Start with our search engine to explore what UEMS has to offer.

Section 4

Compare prices and specs

Check out transacted prices and specifications of similar properties in the vicinity to determine if you are getting value for your money.

Section 5

Make an offer.

For new developments, you will have to pay a booking fee to the agent. Make sure that your deposit/booking fee is refundable if you are unable to obtain a home loan or the valuation is much lower than the purchase price.


Section 6

Apply for a loan.

Shop around for a bank that can offer you the best interest rate and terms. Factors to consider:


  • Traditional (fixed amount) vs Flexible (reduce interest by saving money in the linked current account).
  • Interest rates.
  • Margin of financing: the maximum is usually 90%; the remainder 10% comes out of pocket.
  • Lock-in period: the period during which a penalty will be charged (usually 2% or 3%) if you pay off the loan before the end of the tenure.

Get approval for your loan before the next step.


UEM Sunrise further offers EASY Financing by assisting buyers in narrowing the gap between the loan amount attained from the end-financier and the home purchase price.
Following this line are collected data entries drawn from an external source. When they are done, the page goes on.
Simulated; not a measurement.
{"formula": "Rb2NaUCl6", "space_group": "P2_1/c", "property": "band gap", "method": {"name": "HSE06, without phonons or spin–orbit coupling", "program": "dft", "known_error": "We have no test on such magnets, and in our tests on four magnetic dioxides of actinides HSE06 missed the measured gap by 0.3 eV on average."}, "notes": ["Spin–orbit coupling, which is left out, splits a partly filled f shell, and may change this gap markedly.", "Coordinates of k are in the reciprocal axes of the conventional cell.", "The remaining notes are on the crystal's structure and ground state.", "The ground state's moments on uranium are the spins alone, without the orbital moments that spin–orbit coupling brings. The real moments on uranium, and their order, may be quite different, or they may vanish.", "r²SCAN+U can choose the wrong magnetic order, or give one to a crystal that really has none."], "caution": "The crystal's structure or ground state is in some doubt; see the notes after the results.", "values": {"band_gap_eV": 3.16, "gap_type": "direct", "valence_top_at": "Γ", "conduction_bottom_at": "Γ", "least_direct_gap_eV": 3.16, "band_gap_with_spin_orbit_eV": null, "sizes_of_the_largest_moments_within_atomic_spheres_μB": {"U": 2.71}}, "structure": {"cell": {"a": 7.491, "b": 7.789, "c": 13.038, "beta": 124.5}, "sites": [["Rb", "4e", 0.2302, 0.0622, 0.7487], ["Na", "2a", 0, 0, 0], ["U", "2d", 0.5, 0, 0.5], ["Cl", "4e", 0.1585, 0.2005, 0.4567], ["Cl", "4e", 0.2582, 0.7062, 0.4564], ["Cl", "4e", 0.3348, 0.0209, 0.2499]], "relaxed_in": "r²SCAN+U (U = 1 eV on uranium)", "starting_structure": "a calculated one from the Alexandria database"}, "ground_state": {"method": "r²SCAN+U", "program": "dft", "energy_above_hull_meV_per_atom": 20, "band_gap_eV": 2.65, "band_gap_with_spin_orbit_eV": 2.44, "magnetic_order": "ferromagnetic", "kind_of_order_is_decided_in_this_method": false}, "notes_on_the_results": {"notes": ["Both edges belong to the majority spin.", "The valence bands are as high at the zone-boundary point k = (0.5, 0, 0), to within 0.01 eV.", "HSE06 with spin–orbit coupling isn't set up here for magnets. The change that the coupling makes in r²SCAN+U would leave a gap of 2.95 eV, but what it does to this partly filled shell there needn't hold in HSE06.", "The remaining notes are on the crystal's structure and ground state.", "The magnetic order is undecided, since the lowest states are too close to rank with confidence. The spins lie 7.5 Å or more apart and hardly couple, so they would be paramagnetic at all but the lowest temperatures."]}, "run_times": {"this_property": ["HSE06 single point with band energies (20 atoms, 12 k-points, bands at 7 k-points, spin-polarised): 11 min on 16 vCPUs (Intel Xeon).", "HSE06 single point with band energies (20 atoms, 12 k-points, bands at 7 k-points, spin-polarised): 5.6 min on 32 vCPUs (Intel Xeon).", "PBEsol+U single point, 2 runs (20 atoms, 4 k-points, spin-polarised): 18 s to 3.1 min each on 4 vCPUs (Intel Xeon).", "PBEsol+U search for the lowest filling of the orbitals (20 atoms, 4 k-points, spin-polarised, light settings): 2.9 min on 4 vCPUs (Intel Xeon).", "Together these used 6.3 vCPU-hours."]}}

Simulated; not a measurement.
{"formula": "WNi2Rh3", "space_group": "Cmmm", "property": "magnetic ground state among collinear orders", "method": {"name": "r²SCAN", "program": "dft", "known_error": "On metals of V to Ni other than oxides and halides in our tests, it told rightly whether a magnet has a net moment or is an antiferromagnet in 82 of 96, made strong magnets' net moments 14% too large on average, and gave moments to 13 of 22 that have no magnetic order. Its competing phases and elements may have used any of our builds. Put on one zero, their energies agreed within 0.13 meV per atom in nine of ten, but about one magnetic run in fifty ended in another state."}, "notes": ["The moments are spins alone, and a site's is that within a sphere whose radius is about 0.4 of its atom's shortest bond.", "A label such as Rh1 counts that element's sites, in the structure's order.", "The values with spin–orbit coupling rest on a further run, with no atom moved and the spins started along c. All the others leave it out.", "Moments that are too large can reverse the polarisation's sign, as they do in iron.", "In our tests r²SCAN made most magnetic metals' net moments too large, a few by over half. A weak moment can be several times too large, and even a large one may not be real."], "caution": "Some of these results are doubtful; see the notes after them.", "values": {"magnetic_order": "ferromagnetic", "kind_of_order_is_decided_in_this_method": true, "net_moment_μB_per_formula_unit": 1.72, "magnetisation_T": 0.26, "site_moments_μB": {"W": -0.06, "Ni": 0.59, "Rh1": 0.24, "Rh2": 0.26}, "spin_polarisation_at_fermi_level_percent": -10, "with_spin_orbit": {"sizes_of_spin_moments_μB": {"Ni": 0.58, "Rh": 0.24}, "net_spin_moment_μB_per_formula_unit": 1.66}, "without_it_on_the_same_k_points": {"sizes_of_spin_moments_μB": {"Ni": 0.58, "Rh": 0.25}, "net_spin_moment_μB_per_formula_unit": 1.69}, "list_of_orders": [{"order": "parallel spins", "energy_meV_per_magnetic_atom": 0}, {"order": "spins opposed in all of the Ni–Ni pairs at 2.75 Å and none at 3.64 Å (0.4 μB on Ni and 0.2 μB on only 1/3 of the Rh)", "energy_meV_per_magnetic_atom": 25}, {"order": "spins opposed in none of the Ni–Ni pairs at 2.75 Å and 2/3 at 3.64 Å (0.4 μB on Ni and no moment on Rh)", "energy_meV_per_magnetic_atom": 36}, {"order": "spins opposed in all of the Ni–Ni pairs at 2.75 Å and 2/3 at 3.64 Å (0.4 μB on Ni and no moment on Rh)", "energy_meV_per_magnetic_atom": 38}]}, "structure": {"cell": {"a": 3.819, "b": 11.247, "c": 3.647}, "sites": [["W", "2a", 0, 0, 0], ["Ni", "4i", 0, 0.3382, 0], ["Rh", "2c", 0.5, 0, 0.5], ["Rh", "4j", 0, 0.168, 0.5]], "relaxed_in": "r²SCAN", "starting_structure": "a calculated one from the Alexandria database"}, "ground_state": {"method": "r²SCAN", "program": "dft", "energy_above_hull_meV_per_atom": 68}, "notes_on_the_results": {"notes": ["By their coarse meshes of k-points, the list's energies can be several meV off.", "The polarisation is averaged over about 0.1 eV, and is negative since it favours the minority spin.", "This is the lowest state found from 26 collinear starts. The list's distances and energies, per Ni, are from rougher runs with fewer k-points, on the structure relaxed from parallel spins. With the two compared states relaxed and with the full k-points, the best other state lies 28 meV per Ni higher. The list leaves out further states, from +40 up."]}}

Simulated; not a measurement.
{"formula": "Pt2Bi3Sb", "space_group": "P2_1", "property": "electric field gradients and quadrupole couplings", "method": {"name": "r²SCAN+rVV10", "program": "our DFT code", "known_error": "In our tests on 74 crystals, 83 quadrupole couplings of various elements lay typically 10% from the measured ones, and within 25% four times in five, though small ones can be far off."}, "notes": ["The gradients are for atoms at rest. Vzz is the tensor's principal value of largest size. A coupling is the size of eQVzz/h, for the isotope's tabulated quadrupole moment Q (Stone, IAEA, INDC(NDS)-0833, 2021, and for Bi arXiv:2503.19488). A site's number counts its element's sites in the structure's order. The gradients are calculated with harder PAW data than usual, which can change the gradients at elements other than Bi by about a tenth.", "Spin–orbit coupling is left out, which can move the gradients at and beside Pt, Bi and Sb. In our tests it moved some heavy elements' by next to nothing, and Bi's in Bi₂Se₃ by over half."], "caution": "Some of these results are doubtful; see the notes after them.", "structure": {"cell": {"a": 6.67, "b": 6.674, "c": 6.672, "beta": 91.26}, "sites": [["Pt", "2a", 0.2386, 0, 0.5001], ["Pt", "2a", 0.248, 0.4897, 0.9895], ["Bi", "2a", 0.118, 0.8646, 0.8708], ["Bi", "2a", 0.3745, 0.6221, 0.3716], ["Bi", "2a", 0.3797, 0.1218, 0.1308], ["Sb", "2a", 0.1245, 0.3664, 0.6242]], "relaxed_in": "r²SCAN+rVV10", "starting_structure": "a calculated one from the Materials Project"}, "values": {"sites": {"Bi1": {"Vzz_1e21_V_per_m2": 9.12, "asymmetry": 0.11, "Vzz_axis": "towards a neighbouring Bi", "isotope": "209Bi", "quadrupole_coupling_size_MHz": 93.1, "highest_NQR_line_MHz": 15.5}, "Bi2": {"Vzz_1e21_V_per_m2": 14.7, "asymmetry": 0.16, "Vzz_axis": "towards a neighbouring Sb", "isotope": "209Bi", "quadrupole_coupling_size_MHz": 150, "highest_NQR_line_MHz": 25.0}, "Bi3": {"Vzz_1e21_V_per_m2": 6.25, "asymmetry": 0.29, "Vzz_axis": "towards a neighbouring Bi", "isotope": "209Bi", "quadrupole_coupling_size_MHz": 63.7, "highest_NQR_line_MHz": 10.6}, "Sb": {"Vzz_1e21_V_per_m2": 5.3, "asymmetry": 0.33, "isotope": "121Sb", "quadrupole_coupling_size_MHz": 69.6, "highest_NQR_line_MHz": 20.5}}}, "ground_state": {"method": "r²SCAN+rVV10", "program": "our DFT code", "energy_above_hull_meV_per_atom": 13, "magnetic_order": "none"}, "notes_on_the_results": {"notes": ["At Bi3, a coarser mesh of k-points changes the gradient by 5%.", "By Löwdin's projections, Bi1's p orbital along the axis of Vzz holds 0.98 electrons, and the two across it 1.09 each on average; Bi2's p orbital along the axis of Vzz holds 0.97 electrons, and the two across it 1.11 each on average; Bi3's p orbital along the axis of Vzz holds 1.00 electrons, and the two across it 1.09 each on average. These counts move charge from anions to cations, so they compare only between sites with like neighbours, and to about 0.03 electron. In our tests an imbalance of under 0.2 electron followed the gradient poorly.", "The gradient at Pt1 and Pt2 is what is left of large parts that cancel. In our repeats of gradients over 0.3 × 10²¹ V/m² that passed our other checks, our DFT code's and VASP's sizes differed by over a quarter at 3 of 36 sites of Pd and 12 of 55 of Pt.", "At Pt1, Pt2 and Sb, a coarser mesh of k-points may change the gradient by up to a quarter, or by 0.04 × 10²¹ V/m² where it is small.", "The remaining notes are on the crystal's structure and ground state.", "Spin–orbit coupling takes the ground state's density of states at the Fermi level from 0.23 to 0.17 per eV per atom."]}, "run_times": {"this_property": ["Our DFT code, r²SCAN+rVV10 single point with electric field gradients, 2 runs (12 atoms, 800 eV cutoff): 77 s (288 k-points) and 2.2 min (640 k-points) on 16 vCPUs (AMD EPYC).", "Our DFT code, r²SCAN+rVV10 single point (12 atoms, 288 k-points): 47 s on 16 vCPUs (AMD EPYC).", "Together these used 68 vCPU-minutes."]}}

  • For a deposit from as low as RM5,000, buyers are able to start the process of obtaining a dream home built by UEM Sunrise;
  • Buyers need only to obtain a loan of at least 60 per cent from an end-financier;
  • UEM Sunrise offers financial loan of up to 30 per cent to make up the balance of the purchase amount.
Section 7

Sign the loan agreement and SPA

Have the lawyer prepare the Sales & Purchase Agreement and prepare the remainder of the 10% downpayment. Your lawyer should look out for your interest, but understand all the terms and conditions before signing.

Section 8

Delivery of Vacant Possession

Vacant possession means that the property is in a state fit for occupancy.


For new residential developments, developers have to deliver the vacant possession within 24 months for landed properties and 36 months of high-rise stratified buildings.

Section 9

Get the keys to your new home

  • After the bank disburses the remainder of the loan, pay the legal fees and stamp duty.
  • Your lawyer will arrange for the handover of the keys. Inspect the property to ensure that it is in the agreed condition, and that all maintenance and utilities fees up until the handover date have been cleared.

What remains is to enjoy your new home!

A note for foreign buyers…

Foreign property ownership is restricted to minimum price thresholds, depending on the property’s location; in general, the minimum price threshold for foreign buyers in the state of Johor is RM1 million, except in designated international zones, such as Iskandar Puteri, where the minimum price threshold for landed residences is RM2 million. However, there are exemptions and special status for different areas in Johor, so you should enquire regarding this for each property that you are interested in.